Single thread, one record per `flush()` call, fresh database each
run, 150-byte values:

| policy         | wall time (ms) |   writes/sec |    speedup |
|----------------|---------------:|-------------:|-----------:|
| OnEachFlush    |          1099  |         909  |      1.00× |
| WriteThrough   |          1270  |         787  |      0.87× |

Honest read of these numbers: on a fresh small file
(≤ 150 KB of data), Windows `FlushFileBuffers` is already cheap
(≈ 1 ms / call), so `WriteThrough`'s per-`pwrite`-waits-for-disk
cost (≈ 1.27 ms / call) is *higher* per record than the baseline.
`WriteThrough` is a win when `OnEachFlush`'s per-flush cost is
dominated by `FlushFileBuffers` latency on a particular workload —
typically larger files, larger dirty footprints, or specific NVMe
firmware behaviour.
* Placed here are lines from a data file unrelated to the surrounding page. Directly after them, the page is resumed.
Values estimated by a neural network for known or invented materials (not calculations):

amorphous Ti56Sc24Sb20 oxide was studied in ML-DFT-r2SCAN (remark: a learned potential made the glass), where its energy of formation per atom equals -2.8 eV per atom.
Within ML-DFT-r2SCAN, Cu2MgO4 (Fd-3m) is found to have an estimated band gap E_g of 0.7 eV.
Rb2Be2Si2O7 (Pnn2) was studied in ML-DFT-HSE06, where its high-frequency dielectric constant ε_∞ equals 2.4.
LaRh4Cu (P-6m2) was studied in ML-DFT-r2SCAN, where its G equals 66 GPa.
amorphous Ca45Ba28Ge27 oxide was studied in ML-r2SCAN+rVV10 (remark: a learned potential made the glass), where its mass density ρ_m equals 4.3 g cm⁻³.
In2Ti3Si2O13 (P312) was studied in ML-DFT-r2SCAN, where its total (electronic + ionic) dielectric constant equals 21.
SrGa2TiO6 (C2/c) was studied in ML-DFT-r2SCAN, where its average electron effective mass equals 1.5 mₑ.
the Co(110) [Fm-3m]/Mg3NF3(100) [Pm-3m] contact was studied in ML-r2SCAN+rVV10 with HSE06 band edges (remark: this method failed a lab check), where its barrier height Φ_Bn equals 2.5 eV.
Within ML-DFT-r2SCAN, Ca2Ir2In (Immm) is found to have a K_0 of 91 GPa.
Within ML-DFT-r2SCAN, Mn2Cr3In3Au21 (P-3m1) is found to have an enthalpy of formation of -0.1 eV per atom.
Co21Ga2Mn6 (Fm-3m) was studied in ML-DFT-PBEsol, where its electron-phonon resistivity at 300 K equals 24 μΩ-cm.
Fe-site P (P_Fe) in Fe4SeS3 (P-1) was studied in an ML model of the study of a defect (r2SCAN+rVV10, against HSE06's band edges) (remark: further charges may be stable), where its defect formation energy E_f (E_F at midgap, most favorable chemical potentials) equals 1.9 eV.
LiLaSe2 (R-3m) was studied in ML-DFT-HSE06, where its high-frequency dielectric constant ε_∞ equals 5.9.
Se-site Cl (Cl_Se) in NaScGe6Se11 (P-1) was studied in ML-DD-RSH-CAM (remark: further charges may be stable), where its (1+/0) level relative to the valence band maximum equals 1.5 eV.
Within ML-DFT-r2SCAN, Ca6La2GeTeO14 (Pnnm) (at 300 K) is found to have a phonon thermal conductivity of the isotopically pure crystal of 2.2 W/(m K).
an ErAu2 contact to ZnS(001) was studied in ML-DFT-r2SCAN, where its interfacial energy σ equals -0.4 J/m^2.
Li3TiZn2Pt6 (P4/mmm) was studied in ML-DFT-r2SCAN, where its K_0 equals 160 GPa.
Within ML-DFT-r2SCAN, KRbTl2IrO6 (C2/m) is found to have an estimated band gap E_g of 0.1 eV.
amorphous Ge23Sb23Te48S6 was studied in an ML model of a learned potential, where its ρ_mass equals 5.6 g cm⁻³.
CaMgAs2O7(10-4) surface (P21/c) was studied in ML-DFT-r2SCAN, where its γ_surf equals 0.8 J/m^2.
KInAs4 (Pnma) was studied in ML-DFT-r2SCAN, where its average electron effective mass equals 0.24 mₑ.
Within ML-DFT-r2SCAN, Ba3Fe2SnO8 (P-3m1) is found to have a G of 47 GPa.
melt-quenched amorphous Ag0.06Si0.62As0.11Sb0.21 was studied in ML-r2SCAN with HSE06's shift (remark: a learned potential made the glass; this method failed a lab check), where its estimated E_g (Tauc) equals 0.7 eV.
Pt(001) on SrVO3(110) (cubic perovskite structure) was studied in ML-r2SCAN+rVV10 (remark: this method failed a lab check), where its interface separation energy equals 1.4 J/m^2.
SrBiMnNbO6 (Pc) was studied in ML-r2SCAN+U, where its hole eff. mass equals 9 mₑ.
a Pd5B2 contact to AlN(10-10) was studied in ML-r2SCAN with HSE06 band edges (remark: this method failed a lab check), where its barrier height Φ_Bn equals 2.7 eV.
Within ML-r2SCAN+rVV10, the monoclinic tungsten trioxide-type WO3(010)/Ca(111) interface (remark: this method failed a lab check) is found to have an interface separation energy of 3.4 J/m^2.
Within an ML model of a learned potential, melt-quenched amorphous silicon titanium oxynitride (Ti/(Si+Ti) = 0.39, N/(N+O) = 0.36) is found to have a ρ_mass of 3.2 g cm⁻³.
Within ML-DFT-r2SCAN, a dilute solid solution of calcium in face-centered cubic Pd is found to have a ΔH_sol (elemental solute reference) of -1.9 eV.
melt-quenched amorphous Ge0.35Te0.16S0.49 was studied in ML-r2SCAN with HSE06's shift (remark: a learned potential made the glass; this method failed a lab check), where its estimated E_g (Tauc) equals 1.3 eV.
Within ML-DFT-r2SCAN, crystalline W3TaC4 on amorphous ZrO2 with 7 O/nm² between them (remark: a learned potential made the glass) is found to have an ideal work of separation with unrelaxed surfaces of 2.7 J/m^2.
Within ML-DFT-r2SCAN, MnPtO4(0001) surface (P-3m1) is found to have a γ_surf of 0.1 J/m^2.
Q: What does ML-LDA give for the (11-20) surface of PbAl2O(BO3)2 in R-3c?
A: The surface energy is 0.9 J m⁻².

Q: What does ML-r2SCAN+rVV10 give for an AsP<sub>7</sub>O<sub>8</sub>F<sub>24</sub>(1-12) slab in P1?
A: The surface energy is 0.1 J m⁻².

Q: What does ML-r²SCAN give for a ScAl<sub>2</sub>Sn(221) slab in Cmcm?
A: The surface energy is 0.9 J m⁻².

Task: estimate the ML-r²SCAN result for a Si<sub>2</sub>Be(001) slab in I4/mmm.
Answer: surface energy 1.1 J m⁻²

Task: estimate the ML-r²SCAN result for a Sc<sub>4</sub>SiGa<sub>12</sub>(100) slab in Im-3m.
Answer: surface energy 0.9 J m⁻²

Task: estimate the ML-r²SCAN result for the (107) surface of Y4SiS3 in I4/mmm.
Answer: surface energy 0.8 J m⁻²

Task: estimate the ML-r²SCAN result for a SrMgNiSn<sub>2</sub>(112) slab in P4/nmm.
Answer: surface energy 0.8 J m⁻²

Q: What does ML-r2SCAN+rVV10 give for a SrCaHgP<sub>2</sub>(110) slab in Cmc2<sub>1</sub>?
A: The surface energy is 0.9 J m⁻².

Q: What does ML-r²SCAN give for the (501) surface of Cr4Al in I4/m?
A: The surface energy is 2.6 J m⁻².

Q: What does ML-r²SCAN give for a RbTa<sub>3</sub>O<sub>8</sub>(102) slab in P2<sub>1</sub>/c?
A: The surface energy is 0.8 J m⁻².

Q: What does ML-r²SCAN give for the (102) surface of Sc3TiRh4 in P4/mmm?
A: The surface energy is 1.8 J m⁻².

Q: What does ML-r²SCAN give for a (010) slab of nickel orthovanadate (Ni<sub>3</sub>V<sub>2</sub>O<sub>8</sub>) in P-1?
A: The surface energy is 0.8 J m⁻².

Task: estimate the ML-r2SCAN+rVV10 result for a Cs<sub>4</sub>Ca<sub>2</sub>GeSb<sub>4</sub>(101) slab in C2.
Answer: surface energy 0.3 J m⁻²

Task: estimate the ML-r²SCAN result for a Lu<sub>5</sub>GeS<sub>4</sub>(001) slab in I4/m.
Answer: surface energy 0.8 J m⁻²

Task: estimate the ML-r2SCAN+rVV10 result for a Nb<sub>3</sub>W<sub>2</sub>Pt<sub>3</sub>C(111) slab in C2/m.
Answer: surface energy 2.9 J m⁻²

Q: What does ML-r²SCAN give for a Zr<sub>2</sub>CdZn<sub>2</sub>(001) slab in I4/mmm?
A: The surface energy is 1.2 J m⁻².

Q: What does ML-r²SCAN give for a (210) slab of strontium titanate (SrTiO<sub>3</sub>) in Pm-3m?
A: The surface energy is 1.3 J m⁻².

Q: What does ML-r²SCAN give for the (20-1) surface of Ca8Ag2Sn in C2/m?
A: The surface energy is 0.6 J m⁻².

Task: estimate the ML-r2SCAN+rVV10 result for a Ca<sub>3</sub>HgSe<sub>4</sub>(110) slab in Pm-3m.
Answer: surface energy 0.6 J m⁻²

Q: What does ML-r2SCAN+rVV10 give for an In<sub>2</sub>Si<sub>7</sub>S<sub>14</sub>(111) slab in P1?
A: The surface energy is 0.3 J m⁻².

Q: What does ML-r2SCAN+rVV10 give for a Sc<sub>2</sub>WO<sub>6</sub>(112) slab in P2<sub>1</sub>/c?
A: The surface energy is 1.2 J m⁻².

Q: What does ML-r²SCAN give for the (100) surface of Tl3I2F in I-4?
A: The surface energy is 0.1 J m⁻².

Task: estimate the ML-r2SCAN+rVV10 result for a BaMg<sub>4</sub>Ag<sub>4</sub>(110) slab in I4/m.
Answer: surface energy 0.8 J m⁻²

Task: estimate the ML-r²SCAN result for a (010) slab of calcium silicon nitride (CaSiN<sub>2</sub>) in P1.
Answer: surface energy 1.6 J m⁻²

Task: estimate the ML-r²SCAN result for a LiGe<sub>2</sub>As<sub>3</sub>(110) slab in Cmc2<sub>1</sub>.
Answer: surface energy 0.5 J m⁻²

Q: What does ML-r²SCAN give for a (10-10) slab of cadmium selenide (CdSe) in P6<sub>3</sub>mc?
A: The surface energy is 0.3 J m⁻².

Q: What does ML-r²SCAN give for a ZrTi<sub>5</sub>VSb<sub>7</sub>(001) slab in Pm?
A: The surface energy is 0.9 J m⁻².

Task: estimate the ML-r²SCAN result for an Ag<sub>3</sub>S(10-13) slab in P-31m.
Answer: surface energy 0.5 J m⁻²

Task: estimate the ML-r²SCAN result for a MgZr<sub>2</sub>S<sub>4</sub>(023) slab in P2/m.
Answer: surface energy 0.5 J m⁻²

Task: estimate the ML-r²SCAN result for a Sr<sub>3</sub>Y<sub>2</sub>ZnGe<sub>3</sub>(30-1) slab in P2.
Answer: surface energy 0.8 J m⁻²

Task: estimate the ML-r²SCAN result for a PbSnTe<sub>2</sub>(110) slab in P4/mmm.
Answer: surface energy 0.2 J m⁻²

Task: estimate the ML-r²SCAN result for a HfRh<sub>4</sub>Zn<sub>2</sub>Ga(001) slab in P4/mmm.
Answer: surface energy 2.3 J m⁻²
Values estimated by a neural network for materials that may not exist

Calculations on apatite Ca5P3O12F(0001) covered by trigonal ZrSe2(0001) with ML-r2SCAN+rVV10 (remark: this method failed a lab check) yield a work of separation of 0.28 J/m².

With ML-r2SCAN+rVV10, we obtain for monoclinic Ga2O3(100) covered by hexagonal LaCu2(0001) (remark: this method failed a lab check) a work of separation of 1.55 J/m².

Calculations on tetragonal AlInAs2(100) [zincblende (110)] covered by perovskite YScO3(001) with ML-r2SCAN+rVV10 (remark: this method failed a lab check) yield a work of separation of 1.85 J/m².

With ML-r2SCAN+rVV10, we obtain for orthorhombic AlInN2(100) [wurtzite (11-20)] covered by rhombohedral ZnCO3(10-14), lattice match 2 (remark: this method failed a lab check) a work of separation of 1.29 J/m².

Calculations on rhombohedral GaF3(01-12) covered by rhombohedral Ga3PO7(11-20), lattice match 2 with ML-r2SCAN+rVV10 (remark: this method failed a lab check) yield a work of separation of 1.58 J/m².

With ML-r2SCAN+rVV10, we obtain for P21/m MoTe2(001) on Fm-3m CsH(100) (remark: this method failed a lab check) a work of separation of 0.25 J/m².

Calculations on Pm-3m ZrIr3(100) on R-3m B6O(01-12) with ML-r2SCAN+rVV10 (remark: this method failed a lab check) yield a work of separation of 4.29 J/m².

Calculations on hexagonal CaAgAs(10-10) covered by cubic YB12(111) with ML-r2SCAN+rVV10 (remark: this method failed a lab check) yield a work of separation of 2.48 J/m².

With ML-r2SCAN+rVV10, we obtain for trigonal IrGe4(10-11) covered by tetragonal ZrSiSe(001) (remark: this method failed a lab check) a work of separation of 0.66 J/m².

With ML-r2SCAN+rVV10, we obtain for Im-3m Na(100) on I-42d MgGeAs2(110) (remark: this method failed a lab check) a work of separation of 1.00 J/m².

Calculations on β-TeO3(11-20) covered by scheelite-type ZrGeO4(112), lattice match 2 with ML-r2SCAN+rVV10 (remark: this method failed a lab check) yield a work of separation of 2.40 J/m².

Calculations on α-MoB(001) covered by tetragonal TaMoN(001) with ML-r2SCAN+rVV10 (remark: this method failed a lab check) yield a work of separation of 3.48 J/m².

With ML-r2SCAN+rVV10, we obtain for tetragonal Hf2Ge(211) covered by β′-TaRu(101) (remark: this method failed a lab check) a work of separation of 4.21 J/m².

With ML-r2SCAN+rVV10, we obtain for Pm-3m YPd3(111) on Pnma SrCO3(001) (remark: this method failed a lab check) a work of separation of 0.85 J/m².

With ML-r2SCAN+rVV10, we obtain for cubic Ge(111) covered by monoclinic LaVO4(001) (remark: this method failed a lab check) a work of separation of 0.86 J/m².

With ML-r2SCAN+rVV10, we obtain for Pm-3m HfRu(100) on I222 Ag2BaSnS4(001), fit 3 (remark: this method failed a lab check) a work of separation of 2.70 J/m².

Calculations on Fm-3m Pt(111) on P4/n SrBr2(110) with ML-r2SCAN+rVV10 (remark: this method failed a lab check) yield a work of separation of 0.77 J/m².

Calculations on tetragonal CuInSe2(101) covered by tetragonal PbTiO3(100) with ML-r2SCAN+rVV10 (remark: this method failed a lab check) yield a work of separation of 0.60 J/m².

With ML-r2SCAN+rVV10, we obtain for hexagonal MnAs(10-10) covered by tetragonal Cu2HgSiTe4(110) (remark: this method failed a lab check) a work of separation of 0.86 J/m².

With ML-r2SCAN+rVV10, we obtain for trigonal Sm2O2S(01-11) covered by trirutile Bi2MgO6(110) (remark: this method failed a lab check) a work of separation of 1.37 J/m².

Calculations on tetragonal ZrAl3(101) covered by tetragonal Ni3P(110) with ML-r2SCAN+rVV10 (remark: this method failed a lab check) yield a work of separation of 3.20 J/m².

Calculations on trigonal BaMg2Sb2(0001) covered by rhombohedral CdCN2(01-12) with ML-r2SCAN+rVV10 (remark: this method failed a lab check) yield a work of separation of 0.82 J/m².

With ML-r2SCAN+rVV10, we obtain for pyrochlore Bi2Ir2O7(110) covered by Td-WTe2(001), lattice match 2 (remark: this method failed a lab check) a work of separation of 0.56 J/m².

With ML-r2SCAN+rVV10, we obtain for R-3m CsICl2(0001) on I4/mmm Sr2ZnN2(110) (remark: this method failed a lab check) a work of separation of 0.59 J/m².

The mechanism is real and exposed; whether
the trade-off favours `WriteThrough` is workload-dependent and
should be benchmarked on the actual data shape that matters.
Tune the bench via `EMDB_BENCH_WT_WRITES` and
`EMDB_BENCH_WT_VALUE_BYTES`.

`max_batch` set higher than the concurrent flusher count is a
performance trap — the leader waits the full `max_wait` for
followers that can never arrive. As a rule of thumb, set it to
`num_cpus::get()` for general server workloads.